(TEXT BLOCK)

SuperCharge Decompiler

Anything QL Software or Programming Related.
Martin_Head
Aurora
Posts: 847
Joined: Tue Dec 17, 2013 1:17 pm

Re: SuperCharge Decompiler

Post by Martin_Head »

martyn_hill wrote:On a side note, I've already found at least one duplication of routine (ID: 204 - "RETRY_HERE") that appears twice in my disassembly (so far), only with very slightly different offsets for the BCC and LEA instructions (due to position-dependence)
The bcc's are the same, both $6404. The LEA's are pointing to different addresses.

I think I came across the same routine appearing twice in a program once before. Both doing the same job. Can't off hand remember what I did about it.

I'm getting a little confused, Earlier you were talking about routines ending in the form JMP $00(a6,d0.L), but the sample you just supplied ends in JMP -$7C90(a6)?

JMP -$7C90(a6) is the format I have seen in all the compiled programs I have looked except FTCII. And I thought yours was doing the same as FTCII.

If you don't have a RETRY_HERE command in your source program, I would be surprised if the routine appeared in the executable code. I have not seen it in any of the test programs I have written without it.
RETRY_HERE is something I have only just come across when I was trying to find out which Turbo Toolkit commands were being handled by the compiled program internally, or were being called externally, such as things like PAUSE and OPEN. Although the RETRY_HERE routine is in the TCLibrary2_lib, I'm pretty sure that the decompiler program I up loaded here doe's not know about it .
In fact when I was trying to use WHEN_ERROR (or whatever it is in Turbo) in a test program. I could not get it to compile without error. It would fail on the END_WHEN (can't remember the error).

You may have figured this out already.
The A5 register is a pointer to the current position in the 'coded' SuperBASIC program. A1 is a pointer to a stack (the maths stack in QDOS). A4 I think is a pointer of some sort to the variables(not quite worked that one out). A6 is a fixed position in memory that just about everything revolves around. I think A6 is chosen so that you can swing plus and minus 32K from it, and can have jobs up to 64K in size.
I'm about 5% the way through the 200-odd code IDs
I don't know what technique you are using for identifying the routines, But if you look at the section on hand decompiling at the back of the DisCharge Manual, You know what the original code was, so you can quickly identify routines, or make an educated guess as to what they may be. It also helps you understand the structure of the 'coded' SuperBASIC.


martyn_hill
Aurora
Posts: 909
Joined: Sat Oct 25, 2014 9:53 am

Re: SuperCharge Decompiler

Post by martyn_hill »

Hi again Martin!
Martin_Head wrote:I'm getting a little confused, Earlier you were talking about routines ending in the form JMP $00(a6,d0.L), but the sample you just supplied ends in JMP -$7C90(a6)?

JMP -$7C90(a6) is the format I have seen in all the compiled programs I have looked except FTCII. And I thought yours was doing the same as FTCII.

(End TEXT BLOCK)

YOUR OBJECTIVE:
According to the SuperCharge Decompiler thread, which library contains the RETRY_HERE routine?

(RECORD EXTRACTS)

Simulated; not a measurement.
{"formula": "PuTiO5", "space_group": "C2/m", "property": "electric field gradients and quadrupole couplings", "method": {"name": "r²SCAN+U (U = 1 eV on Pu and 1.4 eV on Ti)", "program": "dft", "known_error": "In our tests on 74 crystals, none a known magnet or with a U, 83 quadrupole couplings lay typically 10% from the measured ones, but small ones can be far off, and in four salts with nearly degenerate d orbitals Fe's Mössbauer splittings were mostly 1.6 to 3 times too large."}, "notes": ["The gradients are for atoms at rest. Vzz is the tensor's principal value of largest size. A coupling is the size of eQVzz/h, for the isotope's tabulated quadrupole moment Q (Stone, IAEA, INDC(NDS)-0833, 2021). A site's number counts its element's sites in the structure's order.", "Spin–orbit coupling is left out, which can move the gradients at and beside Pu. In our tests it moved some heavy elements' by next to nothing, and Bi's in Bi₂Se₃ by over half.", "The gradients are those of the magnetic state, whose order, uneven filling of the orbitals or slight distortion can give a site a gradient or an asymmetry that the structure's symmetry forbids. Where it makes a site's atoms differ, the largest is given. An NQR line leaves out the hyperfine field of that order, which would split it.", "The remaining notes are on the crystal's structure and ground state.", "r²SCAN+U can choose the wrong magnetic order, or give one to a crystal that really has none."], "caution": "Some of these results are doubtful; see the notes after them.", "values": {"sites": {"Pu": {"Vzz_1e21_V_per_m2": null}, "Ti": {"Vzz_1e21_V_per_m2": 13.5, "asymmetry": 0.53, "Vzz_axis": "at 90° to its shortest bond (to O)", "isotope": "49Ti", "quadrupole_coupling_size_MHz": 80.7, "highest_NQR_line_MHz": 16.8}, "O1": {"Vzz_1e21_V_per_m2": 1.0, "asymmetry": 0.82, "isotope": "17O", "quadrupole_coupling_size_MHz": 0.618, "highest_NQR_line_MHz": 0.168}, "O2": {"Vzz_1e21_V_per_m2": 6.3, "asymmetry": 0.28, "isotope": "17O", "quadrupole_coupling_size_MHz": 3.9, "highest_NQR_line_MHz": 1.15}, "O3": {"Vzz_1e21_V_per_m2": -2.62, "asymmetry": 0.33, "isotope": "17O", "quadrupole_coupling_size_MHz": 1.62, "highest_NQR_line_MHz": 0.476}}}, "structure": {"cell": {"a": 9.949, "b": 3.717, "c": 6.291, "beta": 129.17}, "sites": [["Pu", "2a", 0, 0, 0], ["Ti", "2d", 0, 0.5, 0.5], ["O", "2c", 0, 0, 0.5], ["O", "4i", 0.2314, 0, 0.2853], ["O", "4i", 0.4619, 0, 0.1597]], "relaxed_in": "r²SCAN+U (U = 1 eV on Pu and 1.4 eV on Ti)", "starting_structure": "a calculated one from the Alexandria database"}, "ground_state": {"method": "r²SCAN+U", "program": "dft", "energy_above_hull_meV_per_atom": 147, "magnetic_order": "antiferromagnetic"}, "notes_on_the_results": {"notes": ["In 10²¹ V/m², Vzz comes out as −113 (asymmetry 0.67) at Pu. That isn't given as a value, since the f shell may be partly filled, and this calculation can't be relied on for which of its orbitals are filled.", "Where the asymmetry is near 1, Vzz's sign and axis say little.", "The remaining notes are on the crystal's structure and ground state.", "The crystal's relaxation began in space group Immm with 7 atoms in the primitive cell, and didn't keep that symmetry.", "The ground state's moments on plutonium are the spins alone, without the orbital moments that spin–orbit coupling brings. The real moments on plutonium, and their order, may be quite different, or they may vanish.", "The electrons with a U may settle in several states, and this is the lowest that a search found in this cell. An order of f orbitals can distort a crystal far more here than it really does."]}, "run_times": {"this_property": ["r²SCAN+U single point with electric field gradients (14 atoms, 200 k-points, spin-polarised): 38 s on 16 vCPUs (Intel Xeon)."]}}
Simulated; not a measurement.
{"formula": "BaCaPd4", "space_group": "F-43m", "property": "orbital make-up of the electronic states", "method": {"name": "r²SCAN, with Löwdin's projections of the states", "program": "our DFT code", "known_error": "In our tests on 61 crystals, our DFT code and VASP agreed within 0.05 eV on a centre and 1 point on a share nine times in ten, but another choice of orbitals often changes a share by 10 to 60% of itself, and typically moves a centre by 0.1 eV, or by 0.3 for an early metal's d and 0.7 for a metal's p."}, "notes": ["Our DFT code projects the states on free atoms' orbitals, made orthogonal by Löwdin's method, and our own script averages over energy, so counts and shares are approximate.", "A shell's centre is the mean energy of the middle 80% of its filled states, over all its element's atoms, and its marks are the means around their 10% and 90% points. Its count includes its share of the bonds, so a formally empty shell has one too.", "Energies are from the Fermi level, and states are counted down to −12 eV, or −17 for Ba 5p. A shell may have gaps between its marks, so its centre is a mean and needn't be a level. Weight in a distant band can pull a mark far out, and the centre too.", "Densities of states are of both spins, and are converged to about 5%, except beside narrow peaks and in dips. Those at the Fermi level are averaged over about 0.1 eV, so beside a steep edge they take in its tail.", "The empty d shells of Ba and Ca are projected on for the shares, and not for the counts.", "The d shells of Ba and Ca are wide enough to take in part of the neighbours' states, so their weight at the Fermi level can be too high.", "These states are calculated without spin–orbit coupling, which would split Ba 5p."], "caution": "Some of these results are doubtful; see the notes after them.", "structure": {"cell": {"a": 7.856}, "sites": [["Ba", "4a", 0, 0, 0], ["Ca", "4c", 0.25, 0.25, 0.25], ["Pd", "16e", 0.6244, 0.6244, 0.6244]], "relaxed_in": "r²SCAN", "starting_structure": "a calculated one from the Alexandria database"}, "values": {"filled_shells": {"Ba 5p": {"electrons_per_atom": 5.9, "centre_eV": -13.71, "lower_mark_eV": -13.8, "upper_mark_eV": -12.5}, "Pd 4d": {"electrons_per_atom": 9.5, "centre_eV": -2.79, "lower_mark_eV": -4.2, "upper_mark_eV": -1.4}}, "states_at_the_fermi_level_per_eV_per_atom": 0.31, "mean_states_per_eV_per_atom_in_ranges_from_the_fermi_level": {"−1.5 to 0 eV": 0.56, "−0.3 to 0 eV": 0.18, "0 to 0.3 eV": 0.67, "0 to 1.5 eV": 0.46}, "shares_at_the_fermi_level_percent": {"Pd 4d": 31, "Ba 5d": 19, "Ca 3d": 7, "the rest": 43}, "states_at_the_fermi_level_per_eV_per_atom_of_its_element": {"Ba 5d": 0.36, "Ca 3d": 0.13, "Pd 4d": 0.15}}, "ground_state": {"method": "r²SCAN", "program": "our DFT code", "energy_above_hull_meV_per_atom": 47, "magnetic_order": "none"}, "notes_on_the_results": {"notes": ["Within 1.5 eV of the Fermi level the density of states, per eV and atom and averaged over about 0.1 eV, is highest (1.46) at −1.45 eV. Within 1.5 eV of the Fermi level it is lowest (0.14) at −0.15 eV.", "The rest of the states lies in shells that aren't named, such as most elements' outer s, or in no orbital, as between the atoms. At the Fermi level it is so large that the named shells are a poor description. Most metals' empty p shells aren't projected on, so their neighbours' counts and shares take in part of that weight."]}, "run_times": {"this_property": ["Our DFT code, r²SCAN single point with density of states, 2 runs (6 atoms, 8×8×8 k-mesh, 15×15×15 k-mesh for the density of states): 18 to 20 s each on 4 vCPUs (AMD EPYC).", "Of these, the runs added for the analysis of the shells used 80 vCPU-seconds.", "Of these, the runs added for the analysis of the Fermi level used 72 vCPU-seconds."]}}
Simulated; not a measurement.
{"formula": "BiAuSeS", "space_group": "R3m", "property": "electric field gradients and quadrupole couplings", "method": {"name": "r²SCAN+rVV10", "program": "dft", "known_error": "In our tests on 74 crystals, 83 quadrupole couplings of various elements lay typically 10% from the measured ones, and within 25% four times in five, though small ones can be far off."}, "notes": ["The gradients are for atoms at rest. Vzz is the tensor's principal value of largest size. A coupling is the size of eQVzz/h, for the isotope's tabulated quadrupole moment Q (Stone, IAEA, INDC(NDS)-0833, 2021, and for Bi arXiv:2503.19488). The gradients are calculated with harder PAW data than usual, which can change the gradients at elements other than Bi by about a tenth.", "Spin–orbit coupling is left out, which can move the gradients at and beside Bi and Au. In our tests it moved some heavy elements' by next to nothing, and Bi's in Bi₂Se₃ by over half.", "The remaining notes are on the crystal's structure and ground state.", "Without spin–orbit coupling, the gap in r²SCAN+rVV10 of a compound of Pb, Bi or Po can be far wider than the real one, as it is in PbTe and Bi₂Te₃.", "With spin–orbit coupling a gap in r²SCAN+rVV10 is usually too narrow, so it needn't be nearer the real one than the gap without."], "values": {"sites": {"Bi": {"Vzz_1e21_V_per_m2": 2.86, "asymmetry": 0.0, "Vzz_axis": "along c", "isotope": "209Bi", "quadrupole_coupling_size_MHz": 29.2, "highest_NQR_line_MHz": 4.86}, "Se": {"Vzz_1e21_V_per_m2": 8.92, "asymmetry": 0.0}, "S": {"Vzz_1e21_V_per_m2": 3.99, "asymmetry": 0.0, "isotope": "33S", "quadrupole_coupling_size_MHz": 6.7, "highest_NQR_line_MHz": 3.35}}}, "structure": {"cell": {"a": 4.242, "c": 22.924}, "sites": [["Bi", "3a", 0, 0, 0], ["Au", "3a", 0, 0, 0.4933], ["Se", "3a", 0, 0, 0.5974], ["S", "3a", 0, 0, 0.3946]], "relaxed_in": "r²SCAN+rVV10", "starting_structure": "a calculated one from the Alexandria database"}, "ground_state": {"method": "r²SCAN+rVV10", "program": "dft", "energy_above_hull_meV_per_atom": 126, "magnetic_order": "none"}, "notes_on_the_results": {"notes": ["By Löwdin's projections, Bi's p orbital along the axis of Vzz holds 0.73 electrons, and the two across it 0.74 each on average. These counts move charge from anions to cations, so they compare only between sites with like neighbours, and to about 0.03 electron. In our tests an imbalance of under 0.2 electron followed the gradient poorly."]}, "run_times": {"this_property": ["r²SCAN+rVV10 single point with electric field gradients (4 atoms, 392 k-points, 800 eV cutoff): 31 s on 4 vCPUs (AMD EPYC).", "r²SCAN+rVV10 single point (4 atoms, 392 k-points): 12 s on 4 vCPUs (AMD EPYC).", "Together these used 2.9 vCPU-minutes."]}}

(End RECORD EXTRACTS)

YOUR RESPONSE:
TCLibrary2_lib